Elastic Solutions for Eccentrically Loaded, Slender, Rectangular Spandrel Beams

Abstract

Spandrel beams in precast concrete buildings are widely used to support double-tee deck beams, particularly in parking garages. Spandrel beams of deep cross-sections, resisting eccentric loads from double-tee beams, can be susceptible to excessive lateral deformations and serviceability failures before reaching their strength limits. However, closed-form solutions for estimating lateral deflections in such members are not available in the technical literature. In this paper, approximate analytical solutions for the deflection of beams with thin rectangular sections are derived from second-order elastic analysis, and they are proposed for use in estimating maximum lateral deflections in spandrel beams under eccentric and uniformly distributed loads.
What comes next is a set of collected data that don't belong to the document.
Relaxed structures: GaAl5As4Sb2

In GaAl5As4Sb2, a fraction x of the As atoms was replaced by P. Every composition used one cell of 24 atoms with 8 of these sites, and the atoms and the lattice relaxed.

GaAl5As4Sb2 (Cm), relaxed in PBEsol (VASP):
{"group": "Cm", "cell": {"a": 7.112, "b": 4.136, "c": 20.363, "beta": 90.02}, "sites": [["Al", "2a", 0.0009, 0, 0.8341], ["Al", "2a", 0.1656, 0.5, 0.0158], ["Al", "2a", 0.1671, 0.5, 0.652], ["Al", "2a", 0.1672, 0.5, 0.3333], ["Al", "2a", 0.4996, 0.5, 0.4928], ["As", "2a", 0.0013, 0, 0.6145], ["As", "2a", 0.0014, 0, 0.2959], ["As", "2a", 0.1652, 0.5, 0.1368], ["As", "2a", 0.1654, 0.5, 0.4549], ["Ga", "2a", 0.4995, 0.5, 0.1746], ["Sb", "2a", 0.0006, 0, 0.9643], ["Sb", "2a", 0.1661, 0.5, 0.7831]]}

GaAl5As4Sb2 (Cm), relaxed in optPBE-vdW (VASP):
{"group": "Cm", "cell": {"a": 7.214, "b": 4.187, "c": 20.664, "beta": 90.01}, "sites": [["Al", "2a", 0.0009, 0, 0.8338], ["Al", "2a", 0.1657, 0.5, 0.0144], ["Al", "2a", 0.167, 0.5, 0.334], ["Al", "2a", 0.1671, 0.5, 0.6529], ["Al", "2a", 0.4998, 0.5, 0.4936], ["As", "2a", 0.0009, 0, 0.2963], ["As", "2a", 0.001, 0, 0.6149], ["As", "2a", 0.1656, 0.5, 0.1351], ["As", "2a", 0.1658, 0.5, 0.4553], ["Ga", "2a", 0.4995, 0.5, 0.1743], ["Sb", "2a", 0.0002, 0, 0.9639], ["Sb", "2a", 0.1665, 0.5, 0.7836]]}

GaAl5As4Sb2 (Cm), relaxed in r2SCAN (VASP):
{"group": "Cm", "cell": {"a": 7.128, "b": 4.127, "c": 20.404, "beta": 90.0}, "sites": [["Al", "2a", 0.1666, 0.5, 0.0148], ["Al", "2a", 0.1668, 0.5, 0.3338], ["Al", "2a", 0.1669, 0.5, 0.6525], ["Al", "2a", 0.4997, 0.5, 0.8338], ["Al", "2a", 0.4998, 0.5, 0.4934], ["As", "2a", 0.0005, 0, 0.296], ["As", "2a", 0.0005, 0, 0.6146], ["As", "2a", 0.1661, 0.5, 0.4551], ["As", "2a", 0.1665, 0.5, 0.1357], ["Ga", "2a", 0.0001, 0, 0.1748], ["Sb", "2a", 0.0004, 0, 0.9642], ["Sb", "2a", 0.166, 0.5, 0.7833]]}

Ga2Al10As7PSb4 (Cm), relaxed in optPBE-vdW (VASP):
{"group": "Cm", "cell": {"a": 41.812, "b": 4.172, "c": 7.191, "beta": 99.89}, "sites": [["Al", "2a", 0.0072, 0, 0.3412], ["Al", "2a", 0.0096, 0.5, 0.8429], ["Al", "2a", 0.1661, 0, 0.4991], ["Al", "2a", 0.1666, 0.5, 0.9997], ["Al", "2a", 0.2464, 0.5, 0.7466], ["Al", "2a", 0.2467, 0, 0.2472], ["Al", "2a", 0.3264, 0, 0.6599], ["Al", "2a", 0.3267, 0.5, 0.1594], ["Al", "2a", 0.4172, 0, 0.4181], ["Al", "2a", 0.4178, 0.5, 0.916], ["As", "2a", 0.0675, 0, 0.4019], ["As", "2a", 0.1473, 0, 0.1453], ["As", "2a", 0.1474, 0.5, 0.6478], ["As", "2a", 0.227, 0, 0.5609], ["As", "2a", 0.2274, 0.5, 0.062], ["As", "2a", 0.3072, 0.5, 0.8066], ["As", "2a", 0.3075, 0, 0.3068], ["Ga", "2a", 0.0861, 0, 0.0797], ["Ga", "2a", 0.0863, 0.5, 0.5935], ["P", "2a", 0.0679, 0.5, 0.9016], ["Sb", "2a", 0.3919, 0, 0.7268], ["Sb", "2a", 0.3923, 0.5, 0.225], ["Sb", "2a", 0.4823, 0, 0.4844], ["Sb", "2a", 0.4831, 0.5, 0.9798]]}

Ga2Al10As3P5Sb4 (Cm), relaxed in optPBE-vdW (VASP):
{"group": "Cm", "cell": {"a": 41.277, "b": 4.112, "c": 7.091, "beta": 99.88}, "sites": [["Al", "2a", 0.0101, 0, 0.3427], ["Al", "2a", 0.0104, 0.5, 0.8456], ["Al", "2a", 0.1655, 0.5, 0.007], ["Al", "2a", 0.1673, 0, 0.4919], ["Al", "2a", 0.2444, 0.5, 0.737], ["Al", "2a", 0.2469, 0, 0.254], ["Al", "2a", 0.3243, 0.5, 0.1647], ["Al", "2a", 0.3251, 0, 0.6513], ["Al", "2a", 0.4173, 0.5, 0.9175], ["Al", "2a", 0.4179, 0, 0.4168], ["As", "2a", 0.1482, 0.5, 0.6468], ["As", "2a", 0.2269, 0.5, 0.063], ["As", "2a", 0.3058, 0.5, 0.8045], ["Ga", "2a", 0.0866, 0.5, 0.586], ["Ga", "2a", 0.0877, 0, 0.0892], ["P", "2a", 0.0688, 0, 0.4021], ["P", "2a", 0.0693, 0.5, 0.9043], ["P", "2a", 0.1475, 0, 0.1477], ["P", "2a", 0.2267, 0, 0.5577], ["P", "2a", 0.3063, 0, 0.3068], ["Sb", "2a", 0.3908, 0.5, 0.2259], ["Sb", "2a", 0.3912, 0, 0.7237], ["Sb", "2a", 0.4831, 0.5, 0.9821], ["Sb", "2a", 0.4837, 0, 0.4836]]}

Ga2Al10As3P5Sb4 (Cm), relaxed in r2SCAN (VASP):
{"group": "Cm", "cell": {"a": 40.842, "b": 4.064, "c": 7.016, "beta": 99.89}, "sites": [["Al", "2a", 0.01, 0, 0.3428], ["Al", "2a", 0.0103, 0.5, 0.8453], ["Al", "2a", 0.1656, 0.5, 0.0065], ["Al", "2a", 0.1672, 0, 0.4927], ["Al", "2a", 0.2446, 0.5, 0.7378], ["Al", "2a", 0.2468, 0, 0.2532], ["Al", "2a", 0.3244, 0.5, 0.164], ["Al", "2a", 0.3251, 0, 0.6517], ["Al", "2a", 0.4173, 0.5, 0.9175], ["Al", "2a", 0.4178, 0, 0.4168], ["As", "2a", 0.1481, 0.5, 0.647], ["As", "2a", 0.2268, 0.5, 0.0626], ["As", "2a", 0.3059, 0.5, 0.8046], ["Ga", "2a", 0.0869, 0.5, 0.5863], ["Ga", "2a", 0.0878, 0, 0.0891], ["P", "2a", 0.0689, 0, 0.4022], ["P", "2a", 0.0694, 0.5, 0.9041], ["P", "2a", 0.1474, 0, 0.1477], ["P", "2a", 0.2267, 0, 0.5578], ["P", "2a", 0.3063, 0, 0.3066], ["Sb", "2a", 0.3907, 0.5, 0.2255], ["Sb", "2a", 0.3912, 0, 0.7236], ["Sb", "2a", 0.4832, 0.5, 0.9826], ["Sb", "2a", 0.4836, 0, 0.4839]]}

Ga2Al10AsP7Sb4 (Cm), relaxed in optPBE-vdW (VASP):
{"group": "Cm", "cell": {"a": 41.017, "b": 4.083, "c": 7.038, "beta": 99.86}, "sites": [["Al", "2a", 0.0108, 0.5, 0.8453], ["Al", "2a", 0.0109, 0, 0.3443], ["Al", "2a", 0.1651, 0, 0.4984], ["Al", "2a", 0.1669, 0.5, 0.9996], ["Al", "2a", 0.2459, 0, 0.2391], ["Al", "2a", 0.2462, 0.5, 0.7536], ["Al", "2a", 0.3231, 0, 0.6559], ["Al", "2a", 0.3237, 0.5, 0.157], ["Al", "2a", 0.4171, 0.5, 0.9158], ["Al", "2a", 0.4175, 0, 0.4172], ["As", "2a", 0.2267, 0, 0.5607], ["Ga", "2a", 0.0883, 0.5, 0.5896], ["Ga", "2a", 0.0886, 0, 0.0881], ["P", "2a", 0.0698, 0.5, 0.9046], ["P", "2a", 0.07, 0, 0.4036], ["P", "2a", 0.1481, 0.5, 0.6485], ["P", "2a", 0.1486, 0, 0.1466], ["P", "2a", 0.2268, 0.5, 0.0609], ["P", "2a", 0.3055, 0, 0.3034], ["P", "2a", 0.3058, 0.5, 0.8065], ["Sb", "2a", 0.3898, 0, 0.7231], ["Sb", "2a", 0.3903, 0.5, 0.2245], ["Sb", "2a", 0.4832, 0.5, 0.9825], ["Sb", "2a", 0.4836, 0, 0.483]]}

GaAl5P4Sb2 (Cm), relaxed in PBEsol (VASP):
{"group": "Cm", "cell": {"a": 6.927, "b": 4.026, "c": 19.898, "beta": 90.02}, "sites": [["Al", "2a", 0.0003, 0, 0.5105], ["Al", "2a", 0.3329, 0, 0.3551], ["Al", "2a", 0.3331, 0, 0.6664], ["Al", "2a", 0.334, 0, 0.977], ["Al", "2a", 0.4992, 0.5, 0.1656], ["Ga", "2a", 0.0005, 0, 0.8217], ["P", "2a", 0.3344, 0, 0.5466], ["P", "2a", 0.3345, 0, 0.858], ["P", "2a", 0.4989, 0.5, 0.3905], ["P", "2a", 0.4991, 0.5, 0.7022], ["Sb", "2a", 0.3339, 0, 0.2213], ["Sb", "2a", 0.4991, 0.5, 0.0331]]}

GaAl5P4Sb2 (Cm), relaxed in optPBE-vdW (VASP):
{"group": "Cm", "cell": {"a": 7.013, "b": 4.07, "c": 20.144, "beta": 90.02}, "sites": [["Al", "2a", 0.0002, 0, 0.5099], ["Al", "2a", 0.333, 0, 0.3545], ["Al", "2a", 0.3331, 0, 0.666], ["Al", "2a", 0.3342, 0, 0.9778], ["Al", "2a", 0.4989, 0.5, 0.1658], ["Ga", "2a", 0.0006, 0, 0.8219], ["P", "2a", 0.3341, 0, 0.5465], ["P", "2a", 0.3344, 0, 0.8593], ["P", "2a", 0.4992, 0.5, 0.3904], ["P", "2a", 0.4993, 0.5, 0.7018], ["Sb", "2a", 0.3334, 0, 0.2208], ["Sb", "2a", 0.4995, 0.5, 0.0332]]}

Continuous lateral support is provided at the elevation of the floor deck to the spandrel beams. Thus, two cases are considered: one for laterally restrained beams under typical service conditions, and a second for laterally unrestrained beams prior to the establishing the floor deck connections, or if those connections fail prematurely during service or under extreme loading. An equivalent loading method is proposed to obtain the approximate analytical solutions, in which the differential equations of equilibrium governing the problem are simplified by replacing the actual loading in the spandrel beams with a substitute loading. Numerical solutions are also obtained from three-dimensional finite element analyses and their results are found to be in close agreement with the analytical solutions for two of the three common types of load-bearing precast, prestressed concrete spandrel beams.